The Magician’s Apprentice/The Witch’s Familiar

I’ve been on holiday (hence the blogging lull) and am jet lagged, so I don’t have the time or the energy for a review of The Magician’s Apprentice/The Witch’s Familiar, but I will note that it’s a strange story, not so much a juxtaposition of horror and comedy as is common in Doctor Who, but, if you will, a hybrid where the comedy and the horror come from each other, like The League of Gentlemen (not that I’ve seen much of League of Gentlemen, but I guess it’s the obvious comparison given that Steven Moffat and Mark Gatiss are long-term collaborators).  Missy’s violence and her indifferent or joyous reaction to it, is both frightening and comic in its extreme moral disruptiveness and the idea of the semi-dead Dalek mutants eating the other Daleks is introduced as a joke, becomes a minor plot point and then turns into the cornerstone of the resolution.

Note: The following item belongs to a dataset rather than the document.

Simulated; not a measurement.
{"material": "amorphous SiO₂/largely crystalline HfO₂ with an oxide layer of 75% In and 25% Ge", "family": "dipole layers between amorphous silica and largely crystalline hafnia", "design": {"dopant": "Ge", "codopant": "In", "share": 75}, "added_cations_1e14_per_cm2": {"Ge": 1.81, "In": 5.44}, "method": "Learned potentials made this structure. NEP89 quenched the two films, and PET-MAD relaxed them, and then, with every mass set to 25 u, melted the middle of the stack at 5000 K, held it at 3200 K for 4.5 ps, cooled it to 1400 K in 9 ps and then to 100 K, and relaxed it. r²SCAN at 500 eV (PAW, Γ point, dipole correction) then relaxed it for up to 12 steps, towards 0.12 eV/Å. Atoms tagged 0 stayed where the potentials put them, and those tagged 2 moved as one body. The undoped stacks' and crystalline oxides' values were calculated beforehand in the DFT code, with the same PAW files. A threshold shift is the vacuum step of a blank, which is the same stack with a layer of HfO₂, less this stack's.", "check_against_measurements": "This method missed its check: for six elements, differences between mean shifts were 0.32 V off, where 0.25 was allowed and predicting no change gives 0.44. That supports a large change's direction, and not its size. The other quantities are unchecked. No measured shift was compared for Ge. No measured shift was compared for In.", "limits": "There is no silicon channel, gate metal or fixed charge, and the layer was put at the interface by hand. The potentials have no explicit long-range electrostatics. PET-MAD's energies favour large dipoles more than r²SCAN's do, so it probably exaggerates differences between layers. The slab's free faces can set its gap. The melt's height is fixed by an assumed volume for each oxide, which the added thickness mostly repeats.", "note": "This is one small glass. Its step scatters from glass to glass by 0.6 to 1.2 V, depending on the layer, so only the mean of many is a prediction. A state's shares are as the DFT code divides it among the atoms, and another division would give other shares.", "zero_of_the_shifts": "The blank only adds HfO₂ to HfO₂, which should shift nothing, yet its vacuum step lies 0.26 ± 0.05 V from that of the stack with no layer, for an unknown cause. So the zero of these shifts is unsure by about that much, and those from the blank were mostly more negative than the measured ones. This layer's mean shift is negative from the blank and positive from the stack with no layer, so the calculation doesn't show which way it moves a threshold.", "threshold_shift_of_all_cells_V": {"mean": -0.143, "standard_error": 0.076, "cells": 127, "mean_from_the_stack_with_no_layer": 0.118}, "r2SCAN": {"vacuum_step_hafnia_less_silica_eV": -1.068, "slab_gap_eV": 2.979, "highest_filled_state_shares": {"Si": 0.0, "O": 0.96, "Hf": 0.04, "In": 0.0, "Ge": 0.0}, "lowest_empty_state_shares": {"Si": 0.04, "O": 0.55, "Hf": 0.02, "In": 0.34, "Ge": 0.05}, "threshold_shift_V": -0.764, "largest_force_left_eV_per_angstrom": 0.106, "dopants": {"Ge": {"effective_coordination_number": 3.89, "oxygen_bond_angstrom": 1.766, "share_of_its_oxygens_on_Si": 0.14, "share_of_its_oxygens_on_Hf": 0.14}, "In": {"effective_coordination_number": 4.77, "oxygen_bond_angstrom": 2.124, "share_of_its_oxygens_on_Si": 0.41, "share_of_its_oxygens_on_Hf": 0.36}}, "Si_O_Si_bridges": 41, "oxygens_on_one_Si": 14, "O_O_bonds": 0}, "structure_from_the_learned_potentials": {"cell_angstrom": [10.5, 10.5, 29.0], "elements": "Si O O O O Si O Si O O O O O O O O Si O O O O Si Si O Si Si Si Si O O O O O O O O O Si O O O Si Si O O O Si O Si Si Si Si O O Si O O O O O O O Si Si O O Si Si O Si O O Hf O O O Hf O O Hf O Hf Hf Hf O O O Hf Hf Hf O O O O O O O O O O O Hf O Hf Hf O O O Hf Hf O Hf O Hf O O O O O Hf Hf O O O O O Hf O O O O Hf Hf O Hf O O O O O O O Hf Hf O In In O O O O O O O Ge O Ge O O In O O In In In", "tags": "111110011001101000000000011101110111111111001001100110110110101100000001212111111121211212121212122122221121111111212222212221112212211122221222111111111111111111111", "positions_angstrom": [[2.544, 9.75, 10.944], [7.556, 4.23, 14.602], [6.842, 7.767, 11.586], [2.603, 8.154, 10.69], [3.971, 10.36, 10.39], [8.188, 0.898, 6.776], [1.486, 5.811, 5.127], [4.065, 1.926, 15.183], [7.636, 1.799, 13.647], [5.612, 6.841, 7.123], [10.018, 4.666, 8.386], [8.551, 3.514, 10.491], [9.734, 5.448, 13.507], [2.063, 1.444, 7.747], [8.721, 9.103, 10.348], [3.98, 1.221, 5.798], [5.26, 0.381, 6.369], [0.76, 6.857, 7.442], [5.217, 0.581, 7.969], [10.128, 4.132, 5.88], [8.543, 2.496, 7.102], [6.962, 6.324, 7.922], [1.515, 7.2, 6.036], [6.756, 0.891, 5.964], [4.861, 9.972, 9.078], [2.304, 6.575, 10.902], [9.866, 2.491, 10.674], [8.697, 0.768, 13.004], [9.312, 0.175, 5.802], [5.111, 4.994, 14.34], [9.075, 5.974, 11.018], [3.688, 5.917, 11.373], [3.102, 7.544, 6.25], [9.939, 0.512, 14.048], [5.636, 2.572, 15.253], [2.147, 10.11, 12.459], [6.265, 9.472, 9.656], [10.007, 6.44, 12.262], [1.452, 10.394, 9.971], [10.389, 1.772, 9.276], [6.92, 5.496, 9.422], [7.25, 2.668, 14.929], [1.259, 4.335, 5.84], [4.125, 8.691, 8.384], [1.694, 5.794, 9.629], [7.865, 5.227, 7.056], [2.407, 1.551, 6.116], [9.503, 7.975, 12.549], [7.136, 7.648, 15.464], [0.943, 5.465, 8.263], [9.067, 4.085, 7.135], [7.737, 9.166, 9.07], [6.815, 6.818, 14.026], [0.387, 9.993, 7.666], [8.163, 8.64, 11.813], [3.345, 2.105, 13.764], [1.448, 0.438, 5.421], [7.856, 9.925, 12.74], [3.868, 8.572, 17.851], [7.754, 7.709, 8.355], [0.616, 3.187, 11.46], [8.077, 10.421, 8.121], [7.821, 4.976, 10.713], [6.616, 5.215, 13.742], [0.643, 8.482, 5.483], [5.111, 9.277, 6.044], [0.287, 9.986, 6.043], [4.492, 8.036, 6.928], [2.027, 2.975, 5.383], [0.948, 0.635, 8.667], [1.867, 4.512, 7.343], [1.088, 6.505, 11.986], [8.513, 9.704, 22.335], [0.805, 9.74, 19.494], [4.633, 9.697, 23.821], [6.137, 2.706, 19.914], [7.594, 2.518, 18.368], [6.21, 4.226, 17.803], [3.293, 6.063, 16.286], [2.179, 6.078, 18.438], [5.984, 6.299, 19.513], [4.696, 8.106, 19.729], [0.679, 0.942, 23.432], [2.364, 2.679, 18.437], [7.398, 0.955, 22.052], [8.712, 6.15, 20.224], [8.954, 7.603, 18.118], [5.93, 0.95, 23.445], [7.675, 6.034, 18.386], [3.27, 6.188, 22.341], [3.632, 9.708, 20.334], [1.824, 9.69, 23.859], [3.455, 2.991, 16.295], [4.633, 6.191, 23.822], [3.438, 6.336, 20.056], [1.825, 6.187, 23.859], [0.648, 9.806, 16.05], [7.078, 6.203, 23.873], [1.828, 2.688, 23.858], [0.727, 6.175, 19.879], [4.683, 4.447, 21.857], [0.681, 7.94, 23.436], [4.679, 0.945, 21.86], [0.68, 4.44, 23.435], [10.113, 0.85, 19.759], [0.857, 2.556, 19.895], [4.636, 2.699, 23.814], [8.618, 8.188, 15.281], [4.773, 4.572, 16.361], [10.116, 8.004, 19.72], [1.904, 4.992, 14.193], [4.944, 0.925, 19.75], [10.377, 5.663, 16.303], [10.198, 4.336, 19.744], [9.926, 0.954, 21.848], [3.597, 2.723, 20.147], [9.93, 7.948, 21.852], [4.683, 7.939, 21.863], [9.883, 9.703, 23.806], [5.93, 4.45, 23.447], [8.516, 6.203, 22.34], [1.193, 7.772, 17.932], [7.401, 7.951, 22.055], [7.079, 2.701, 23.867], [7.076, 9.701, 23.864], [6.096, 1.186, 17.874], [5.05, 4.41, 19.746], [8.131, 2.292, 16.205], [2.152, 0.94, 22.044], [9.884, 6.198, 23.814], [8.771, 2.638, 20.187], [8.514, 2.704, 22.336], [3.269, 9.691, 22.342], [8.907, 9.664, 20.279], [5.215, 9.996, 17.091], [3.554, 0.831, 18.304], [9.928, 4.452, 21.851], [2.156, 7.938, 22.051], [7.4, 4.456, 22.056], [2.152, 4.439, 22.046], [3.718, 4.51, 18.245], [9.886, 2.7, 23.808], [5.932, 7.947, 23.45], [3.268, 2.691, 22.337], [1.266, 7.578, 14.743], [2.022, 9.831, 17.783], [5.092, 7.102, 12.265], [8.76, 4.325, 18.287], [9.034, 1.069, 18.11], [6.82, 4.991, 12.104], [5.9, 9.59, 19.158], [6.186, 8.917, 15.796], [4.097, 0.406, 15.68], [3.79, 7.568, 13.768], [2.717, 6.567, 14.66], [1.19, 4.351, 18.217], [0.182, 4.835, 14.866], [1.139, 1.382, 17.533], [9.288, 1.297, 11.615], [0.954, 9.48, 13.952], [0.239, 3.066, 14.801], [6.79, 6.508, 16.592], [10.253, 7.761, 16.363], [10.064, 1.259, 16.155], [1.66, 2.988, 13.165]]}, "structure_after_r2SCAN": {"cell_angstrom": [10.5, 10.5, 29.0], "elements": "Si O O O O Si O Si O O O O O O O O Si O O O O Si Si O Si Si Si Si O O O O O O O O O Si O O O Si Si O O O Si O Si Si Si Si O O Si O O O O O O O Si Si O O Si Si O Si O O Hf O O O Hf O O Hf O Hf Hf Hf O O O Hf Hf Hf O O O O O O O O O O O Hf O Hf Hf O O O Hf Hf O Hf O Hf O O O O O Hf Hf O O O O O Hf O O O O Hf Hf O Hf O O O O O O O Hf Hf O In In O O O O O O O Ge O Ge O O In O O In In In", "tags": "111110011001101000000000011101110111111111001001100110110110101100000001212111111121211212121212122122221121111111212222212221112212211122221222111111111111111111111", "positions_angstrom": [[2.548, 9.732, 10.926], [7.612, 4.067, 14.487], [6.945, 7.619, 11.464], [2.569, 8.142, 10.655], [3.97, 10.354, 10.384], [8.188, 0.898, 6.776], [1.486, 5.811, 5.127], [4.179, 1.722, 15.012], [7.67, 1.659, 13.484], [5.612, 6.841, 7.123], [10.018, 4.666, 8.386], [8.546, 3.429, 10.395], [9.786, 5.272, 13.376], [2.063, 1.444, 7.747], [8.783, 9.052, 10.288], [3.98, 1.221, 5.798], [5.26, 0.381, 6.369], [0.76, 6.857, 7.442], [5.217, 0.581, 7.969], [10.128, 4.132, 5.88], [8.543, 2.496, 7.102], [6.962, 6.324, 7.922], [1.515, 7.2, 6.036], [6.756, 0.891, 5.964], [4.861, 9.972, 9.078], [2.369, 6.547, 10.85], [9.848, 2.415, 10.608], [8.727, 0.617, 12.87], [9.312, 0.175, 5.802], [5.156, 4.8, 14.19], [9.12, 5.873, 10.928], [3.787, 5.917, 11.233], [3.102, 7.544, 6.25], [9.977, 0.323, 13.882], [5.738, 2.394, 15.126], [2.141, 10.07, 12.446], [6.271, 9.474, 9.665], [10.076, 6.292, 12.168], [1.457, 10.423, 9.98], [10.367, 1.758, 9.192], [6.92, 5.465, 9.384], [7.346, 2.497, 14.794], [1.259, 4.335, 5.84], [4.125, 8.691, 8.384], [1.738, 5.769, 9.594], [7.865, 5.227, 7.056], [2.407, 1.551, 6.116], [9.612, 7.858, 12.446], [7.25, 7.434, 15.307], [0.943, 5.465, 8.263], [9.067, 4.085, 7.135], [7.739, 9.163, 9.062], [6.87, 6.626, 13.879], [0.387, 9.993, 7.666], [8.243, 8.508, 11.724], [3.501, 1.969, 13.584], [1.448, 0.438, 5.421], [7.883, 9.768, 12.657], [4.042, 8.302, 17.652], [7.754, 7.709, 8.355], [0.598, 3.076, 11.413], [8.077, 10.421, 8.121], [7.844, 4.896, 10.628], [6.657, 5.023, 13.611], [0.643, 8.482, 5.483], [5.111, 9.277, 6.044], [0.287, 9.986, 6.043], [4.492, 8.036, 6.928], [2.027, 2.975, 5.383], [0.948, 0.635, 8.667], [1.867, 4.512, 7.343], [1.161, 6.389, 11.932], [8.771, 9.444, 22.135], [1.019, 9.509, 19.271], [4.89, 9.437, 23.621], [6.366, 2.448, 19.746], [7.78, 2.272, 18.188], [6.395, 3.969, 17.624], [3.385, 5.808, 16.129], [2.382, 5.845, 18.259], [6.202, 6.039, 19.334], [4.914, 7.85, 19.524], [0.936, 0.682, 23.232], [2.555, 2.434, 18.221], [7.656, 0.695, 21.852], [8.939, 5.878, 20.017], [9.11, 7.376, 17.953], [6.188, 0.69, 23.246], [7.872, 5.78, 18.198], [3.528, 5.928, 22.141], [3.882, 9.457, 20.138], [2.081, 9.43, 23.66], [3.574, 2.769, 16.141], [4.89, 5.932, 23.623], [3.654, 6.102, 19.867], [2.083, 5.927, 23.66], [0.714, 9.557, 15.873], [7.336, 5.944, 23.674], [2.086, 2.429, 23.659], [0.941, 5.931, 19.694], [4.94, 4.187, 21.658], [0.939, 7.68, 23.236], [4.937, 0.685, 21.66], [0.938, 4.18, 23.235], [10.312, 0.603, 19.562], [1.073, 2.292, 19.67], [4.894, 2.439, 23.615], [8.743, 7.93, 15.107], [4.92, 4.344, 16.213], [10.332, 7.764, 19.521], [1.977, 4.754, 14.03], [5.14, 0.672, 19.548], [10.406, 5.403, 16.15], [10.406, 4.093, 19.538], [10.183, 0.694, 21.648], [3.829, 2.46, 19.925], [10.188, 7.689, 21.653], [4.941, 7.68, 21.663], [10.141, 9.444, 23.606], [6.187, 4.19, 23.248], [8.774, 5.943, 22.141], [1.358, 7.523, 17.744], [7.659, 7.692, 21.855], [7.336, 2.441, 23.668], [7.333, 9.441, 23.665], [6.269, 0.945, 17.686], [5.272, 4.142, 19.558], [8.259, 2.087, 16.031], [2.41, 0.68, 21.844], [10.142, 5.938, 23.614], [9.0, 2.371, 19.992], [8.772, 2.444, 22.137], [3.526, 9.431, 22.142], [9.132, 9.41, 20.074], [5.35, 9.772, 16.9], [3.734, 0.555, 18.106], [10.185, 4.192, 21.652], [2.414, 7.679, 21.851], [7.658, 4.197, 21.857], [2.41, 4.18, 21.846], [3.915, 4.286, 18.073], [10.144, 2.44, 23.608], [6.189, 7.687, 23.25], [3.526, 2.432, 22.137], [1.332, 7.317, 14.593], [2.188, 9.581, 17.527], [5.193, 7.016, 12.2], [8.943, 4.067, 18.107], [9.234, 0.836, 17.898], [6.845, 4.839, 11.986], [6.103, 9.324, 18.91], [6.319, 8.716, 15.59], [4.227, 0.197, 15.479], [3.857, 7.39, 13.689], [2.795, 6.318, 14.513], [1.388, 4.121, 18.017], [0.254, 4.611, 14.703], [1.36, 1.158, 17.26], [9.271, 1.171, 11.473], [0.886, 9.193, 13.775], [0.302, 2.839, 14.634], [6.908, 6.295, 16.435], [10.371, 7.503, 16.213], [10.211, 1.048, 15.968], [1.73, 2.701, 13.034]]}, "run_times": ["melt and quench of 2 cells with the learned potential PET-MAD, 64 runs (165 atoms): 2,403 to 6,592 s each on 4 vCPUs (AMD EPYC, Intel Xeon).", "r²SCAN relaxation, 128 runs (165 atoms): 144 to 1,420 s each on 16 vCPUs (AMD EPYC, Intel Xeon).", "HSE06 single point, 4 runs (165 atoms): 436 to 690 s each on 16 vCPUs (AMD EPYC, Intel Xeon)."]}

It’s downright insane in places.  Doctor Who is often insane, but there is a sense here that this only works because Steven Moffat is back on form as The King of Plot (which he hadn’t been for a while before this), with all the plot points dovetailing and a deft double twist whereby the Doctor manipulates Davros to think that he’s manipulating the Doctor.

I do wonder, though, if Clara could not have thought more laterally to get out of the Dalek.  If she had said, “I teach GCSE English at Coal Hill School” would it really have come out as “I teach advanced extermination at the Dalek Military Academy”?